EXERCISE
Since the data must remain as supplied, reproduce it word for word.

DATA BLOCK
· · · ·

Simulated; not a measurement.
{"formula": "HfZrCuSi4", "space_group": "Cmcm", "property": "surface energy and work function", "of": {"face": "(0 1 0)", "termination": "Si, with Hf at 0.72 Å beneath it as cut"}, "method": {"name": "r²SCAN on a slab", "program": "dft", "known_error": "In our r²SCAN tests, work functions were 0.2 eV too low on average and up to 0.7 (37 faces of 16 crystals), and five elements' mean surface energies within 21% of measurement; compounds' are untested."}, "notes": ["The surface stress is rough: in our test on one face of a metal, it went from 0.8 to 1.9 N/m with the mesh and the thickness.", "The cut breaks 29.7 Hf–Si (2.94 Å), 14.8 Hf–Hf (3.53 Å) and 14.8 Si–Si (2.41 Å) bonds per nm², for the two new faces together.", "The slab is bare and stoichiometric. A learned potential (PET-OMat) chose its cut and starting positions, from which r²SCAN relaxed it. A reconstruction may have been missed, and no other thickness was tried.", "The values leave out spin–orbit coupling."], "structure": {"cell": {"a": 3.676, "b": 32.714, "c": 3.666}, "sites": [["Hf", "4c", 0, 0.0461, 0.25], ["Zr", "4c", 0, 0.3242, 0.25], ["Cu", "4c", 0, 0.75, 0.25], ["Si", "4c", 0, 0.2038, 0.25], ["Si", "4c", 0, 0.476, 0.25], ["Si", "4c", 0, 0.6111, 0.25], ["Si", "4c", 0, 0.8887, 0.25]], "relaxed_in": "r²SCAN", "starting_structure": "a calculated one, made by putting other elements into a structure from the Materials Project or the Crystallography Open Database and relaxing it with the learned potential PET-OMat", "slab": {"atoms": 14, "thickness_A": 16.4, "surface_cell": {"a": 3.67, "b": 3.68, "gamma": 90.0}}}, "values": {"surface_energy_J_per_m2": 1.82, "work_function_eV": 4.2, "tensile_surface_stress_averaged_over_directions_N_per_m": 0.6, "outer_atoms_move_out_from_slab_middle_A": {"Si": -0.25}}, "ground_state": {"method": "r²SCAN", "program": "dft", "energy_above_hull_meV_per_atom": 7, "magnetic_order": "none"}, "run_times": {"this_property": ["The learned potential PET-OMat, first guess at the structure, which DFT may not use (14 atoms): 8 s on 4 vCPUs (Intel Xeon).", "The learned potential PET-OMat, screening and relaxations of candidate slabs, 4 runs (at most 112 atoms): from 33 s (1 face) to 4.8 min (15 faces) on 16 vCPUs (AMD EPYC), summing to 7.3 min.", "r²SCAN relaxation in a fixed cell (14 atoms, 100 k-points, cell with vacuum, 4 steps): 24 s on 4 vCPUs (Intel Xeon 6975P-C).", "r²SCAN relaxation in a fixed cell, 2 runs (42 atoms, 30 k-points, cell with vacuum, 6 steps): 97 s to 1.7 min each on 16 vCPUs (Intel Xeon).", "r²SCAN single point (14 atoms, 225 k-points, cell with vacuum): 86 s on 4 vCPUs (Intel Xeon Platinum 8124M).", "r²SCAN single point (14 atoms, 900 k-points): 3 s on one H100 GPU.", "r²SCAN single point, 4 runs: from 18 s (14 atoms, 1,080 k-points) to 2.0 min (42 atoms, 60 k-points, cell with vacuum) on 16 vCPUs, summing to 4.0 min.", "Together these used 4.0 vCPU-hours and 3 s of an H100.", "These runs were for 3 cuts of its faces together."]}}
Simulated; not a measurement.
{"formula": "Pd2AuGa", "space_group": "Fmmm", "property": "optical response and colour of a metal", "method": {"name": "r²SCAN", "program": "dft", "known_error": "In our tests on 21 metals, its reflectance near 633 nm missed the measured one by 4 percentage points in the median, but by 19 to 28 in copper, TiN and AuAl₂, and in an earlier test by 38 in VN."}, "notes": ["The spectrum is that of independent particles, without local fields or spin–orbit coupling. The free electrons' damping isn't calculated, but taken as 0.1 eV. The transitions between bands are smeared by 0.1 eV, and their lifetimes, which would smooth peaks and dips, are left out.", "A reflectance is a flat surface's at normal incidence, and the colour is that of its mirror reflection in daylight. They and ε are means over polarisations. The film is free-standing and has that mean ε, and the sunlight is AM1.5G. The sphere is far smaller than the wavelength, and a value for a range is a mean over photon energy.", "r²SCAN puts the filled d bands of Au too high, so any transitions from them begin too low, in a true metal by some tenths of an eV.", "The lowest plasmon is taken as the first energy at which ε₁ rises through zero with an ε₂ under 2, or under 5 if that zero is sharp."], "values": {"unscreened_plasma_energy_of_free_electrons_eV": 2.99, "least_unscreened_plasma_energy_over_polarisations_eV": 2.49, "polarisation_of_plasmon_and_onset": "along a", "lowest_plasmon_eV": null, "interband_onset_eV": null, "reflectance_percent": {"450 nm": 57, "550 nm": 61, "633 nm": 63, "650 nm": 63}, "permittivity_at_633_nm": {"ε1": -6.2, "ε2": 26}, "interband_ε2": {"0.5 eV": 54, "0.75 eV": 56, "1 eV": 57, "1.25 eV": 52, "1.5 eV": 35, "2 eV": 25, "3 eV": 12, "5 eV": 6.3}, "plasmonic_quality_−ε1/ε2_at_633_nm": 0.24, "colour_CIELAB": {"L*": 83, "a*": 0, "b*": 4, "C*": 4}, "sunlight_absorbed_by_an_opaque_piece_percent": 37, "daylight_through_a_10_nm_film_percent": 20, "width_of_hyperbolic_range_eV": 0.0, "absorption_of_a_small_sphere_in_water_um2_per_um3": {"400 to 700 nm": 16, "700 to 1350 nm": 3.5}, "mean_interband_ε2_from_800_to_2500_nm": 52}, "structure": {"cell": {"a": 7.553, "b": 7.97, "c": 8.162}, "sites": [["Pd", "8f", 0.25, 0.25, 0.25], ["Pd", "8g", 0.2071, 0, 0], ["Au", "8h", 0, 0.2881, 0], ["Ga", "8i", 0, 0, 0.2483]], "relaxed_in": "r²SCAN", "starting_structure": "a calculated one from the Alexandria database"}, "ground_state": {"method": "r²SCAN", "program": "dft", "energy_above_hull_meV_per_atom": 38, "magnetic_order": "none"}, "notes_on_the_results": {"notes": ["The free electrons' plasma energy is 2.99 eV (3.2 along a, 3.2 along b and 2.5 along c). The plasmon is given for light polarised along a, where the crystal conducts best. That polarisation's ε₁ first rises through zero at 0.36 eV, but with an ε₂ of 86 that is too damped to count as a plasmon. That polarisation has no plasmon up to 24 eV.", "For light polarised along a, the ε₂ of the transitions between bands is already over 1 at 0.3 eV, the lowest energy that is looked at, so no onset is given.", "At 633 nm, depending on the polarisation, it reflects 67% along a, 60% along b and 62% along c, a contrast of 7 points.", "The absorption of a small sphere of it in water has no strong, clear peak between 0.5 and 5 eV, but rises to 73 μm² per μm³ by 5 eV. The sphere's plasmon needs ε₁ near −3.5 and a small ε₂.", "From 5.32 eV to 5.91 eV, ε₁ is negative for one polarisation and positive for another, and that is the widest of several such stretches. But to count as hyperbolic it has to be larger in size than ε₂ in both, and no such range is 0.05 eV wide. Within that stretch it comes nearest at 5.48 eV, where ε is −0.42 + 5.4i along a, 0.24 + 6.6i along b and −0.34 + 5.9i along c."]}, "run_times": {"this_property": ["r²SCAN single point with independent-particle optics (8 atoms, 8×8×8 k-mesh, 127 bands, k·p interpolation between the k-points): 3.5 min on 4 vCPUs (Intel Xeon)."]}}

· · · ·

COMPLETED EXERCISE
Simulated; not a measurement.
{"formula": "HfZrCuSi4", "space_group": "Cmcm", "property": "surface energy and work function", "of": {"face": "(0 1 0)", "termination": "Si, with Hf at 0.72 Å beneath it as cut"}, "method": {"name": "r²SCAN on a slab", "program": "dft", "known_error": "In our r²SCAN tests, work functions were 0.2 eV too low on average and up to 0.7 (37 faces of 16 crystals), and five elements' mean surface energies within 21% of measurement; compounds' are untested."}, "notes": ["The surface stress is rough: in our test on one face of a metal, it went from 0.8 to 1.9 N/m with the mesh and the thickness.", "The cut breaks 29.7 Hf–Si (2.94 Å), 14.8 Hf–Hf (3.53 Å) and 14.8 Si–Si (2.41 Å) bonds per nm², for the two new faces together.", "The slab is bare and stoichiometric. A learned potential (PET-OMat) chose its cut and starting positions, from which r²SCAN relaxed it. A reconstruction may have been missed, and no other thickness was tried.", "The values leave out spin–orbit coupling."], "structure": {"cell": {"a": 3.676, "b": 32.714, "c": 3.666}, "sites": [["Hf", "4c", 0, 0.0461, 0.25], ["Zr", "4c", 0, 0.3242, 0.25], ["Cu", "4c", 0, 0.75, 0.25], ["Si", "4c", 0, 0.2038, 0.25], ["Si", "4c", 0, 0.476, 0.25], ["Si", "4c", 0, 0.6111, 0.25], ["Si", "4c", 0, 0.8887, 0.25]], "relaxed_in": "r²SCAN", "starting_structure": "a calculated one, made by putting other elements into a structure from the Materials Project or the Crystallography Open Database and relaxing it with the learned potential PET-OMat", "slab": {"atoms": 14, "thickness_A": 16.4, "surface_cell": {"a": 3.67, "b": 3.68, "gamma": 90.0}}}, "values": {"surface_energy_J_per_m2": 1.82, "work_function_eV": 4.2, "tensile_surface_stress_averaged_over_directions_N_per_m": 0.6, "outer_atoms_move_out_from_slab_middle_A": {"Si": -0.25}}, "ground_state": {"method": "r²SCAN", "program": "dft", "energy_above_hull_meV_per_atom": 7, "magnetic_order": "none"}, "run_times": {"this_property": ["The learned potential PET-OMat, first guess at the structure, which DFT may not use (14 atoms): 8 s on 4 vCPUs (Intel Xeon).", "The learned potential PET-OMat, screening and relaxations of candidate slabs, 4 runs (at most 112 atoms): from 33 s (1 face) to 4.8 min (15 faces) on 16 vCPUs (AMD EPYC), summing to 7.3 min.", "r²SCAN relaxation in a fixed cell (14 atoms, 100 k-points, cell with vacuum, 4 steps): 24 s on 4 vCPUs (Intel Xeon 6975P-C).", "r²SCAN relaxation in a fixed cell, 2 runs (42 atoms, 30 k-points, cell with vacuum, 6 steps): 97 s to 1.7 min each on 16 vCPUs (Intel Xeon).", "r²SCAN single point (14 atoms, 225 k-points, cell with vacuum): 86 s on 4 vCPUs (Intel Xeon Platinum 8124M).", "r²SCAN single point (14 atoms, 900 k-points): 3 s on one H100 GPU.", "r²SCAN single point, 4 runs: from 18 s (14 atoms, 1,080 k-points) to 2.0 min (42 atoms, 60 k-points, cell with vacuum) on 16 vCPUs, summing to 4.0 min.", "Together these used 4.0 vCPU-hours and 3 s of an H100.", "These runs were for 3 cuts of its faces together."]}}
Simulated; not a measurement.
{"formula": "Pd2AuGa", "space_group": "Fmmm", "property": "optical response and colour of a metal", "method": {"name": "r²SCAN", "program": "dft", "known_error": "In our tests on 21 metals, its reflectance near 633 nm missed the measured one by 4 percentage points in the median, but by 19 to 28 in copper, TiN and AuAl₂, and in an earlier test by 38 in VN."}, "notes": ["The spectrum is that of independent particles, without local fields or spin–orbit coupling. The free electrons' damping isn't calculated, but taken as 0.1 eV. The transitions between bands are smeared by 0.1 eV, and their lifetimes, which would smooth peaks and dips, are left out.", "A reflectance is a flat surface's at normal incidence, and the colour is that of its mirror reflection in daylight. They and ε are means over polarisations. The film is free-standing and has that mean ε, and the sunlight is AM1.5G. The sphere is far smaller than the wavelength, and a value for a range is a mean over photon energy.", "r²SCAN puts the filled d bands of Au too high, so any transitions from them begin too low, in a true metal by some tenths of an eV.", "The lowest plasmon is taken as the first energy at which ε₁ rises through zero with an ε₂ under 2, or under 5 if that zero is sharp."], "values": {"unscreened_plasma_energy_of_free_electrons_eV": 2.99, "least_unscreened_plasma_energy_over_polarisations_eV": 2.49, "polarisation_of_plasmon_and_onset": "along a", "lowest_plasmon_eV": null, "interband_onset_eV": null, "reflectance_percent": {"450 nm": 57, "550 nm": 61, "633 nm": 63, "650 nm": 63}, "permittivity_at_633_nm": {"ε1": -6.2, "ε2": 26}, "interband_ε2": {"0.5 eV": 54, "0.75 eV": 56, "1 eV": 57, "1.25 eV": 52, "1.5 eV": 35, "2 eV": 25, "3 eV": 12, "5 eV": 6.3}, "plasmonic_quality_−ε1/ε2_at_633_nm": 0.24, "colour_CIELAB": {"L*": 83, "a*": 0, "b*": 4, "C*": 4}, "sunlight_absorbed_by_an_opaque_piece_percent": 37, "daylight_through_a_10_nm_film_percent": 20, "width_of_hyperbolic_range_eV": 0.0, "absorption_of_a_small_sphere_in_water_um2_per_um3": {"400 to 700 nm": 16, "700 to 1350 nm": 3.5}, "mean_interband_ε2_from_800_to_2500_nm": 52}, "structure": {"cell": {"a": 7.553, "b": 7.97, "c": 8.162}, "sites": [["Pd", "8f", 0.25, 0.25, 0.25], ["Pd", "8g", 0.2071, 0, 0], ["Au", "8h", 0, 0.2881, 0], ["Ga", "8i", 0, 0, 0.2483]], "relaxed_in": "r²SCAN", "starting_structure": "a calculated one from the Alexandria database"}, "ground_state": {"method": "r²SCAN", "program": "dft", "energy_above_hull_meV_per_atom": 38, "magnetic_order": "none"}, "notes_on_the_results": {"notes": ["The free electrons' plasma energy is 2.99 eV (3.2 along a, 3.2 along b and 2.5 along c). The plasmon is given for light polarised along a, where the crystal conducts best. That polarisation's ε₁ first rises through zero at 0.36 eV, but with an ε₂ of 86 that is too damped to count as a plasmon. That polarisation has no plasmon up to 24 eV.", "For light polarised along a, the ε₂ of the transitions between bands is already over 1 at 0.3 eV, the lowest energy that is looked at, so no onset is given.", "At 633 nm, depending on the polarisation, it reflects 67% along a, 60% along b and 62% along c, a contrast of 7 points.", "The absorption of a small sphere of it in water has no strong, clear peak between 0.5 and 5 eV, but rises to 73 μm² per μm³ by 5 eV. The sphere's plasmon needs ε₁ near −3.5 and a small ε₂.", "From 5.32 eV to 5.91 eV, ε₁ is negative for one polarisation and positive for another, and that is the widest of several such stretches. But to count as hyperbolic it has to be larger in size than ε₂ in both, and no such range is 0.05 eV wide. Within that stretch it comes nearest at 5.48 eV, where ε is −0.42 + 5.4i along a, 0.24 + 6.6i along b and −0.34 + 5.9i along c."]}, "run_times": {"this_property": ["r²SCAN single point with independent-particle optics (8 atoms, 8×8×8 k-mesh, 127 bands, k·p interpolation between the k-points): 3.5 min on 4 vCPUs (Intel Xeon)."]}}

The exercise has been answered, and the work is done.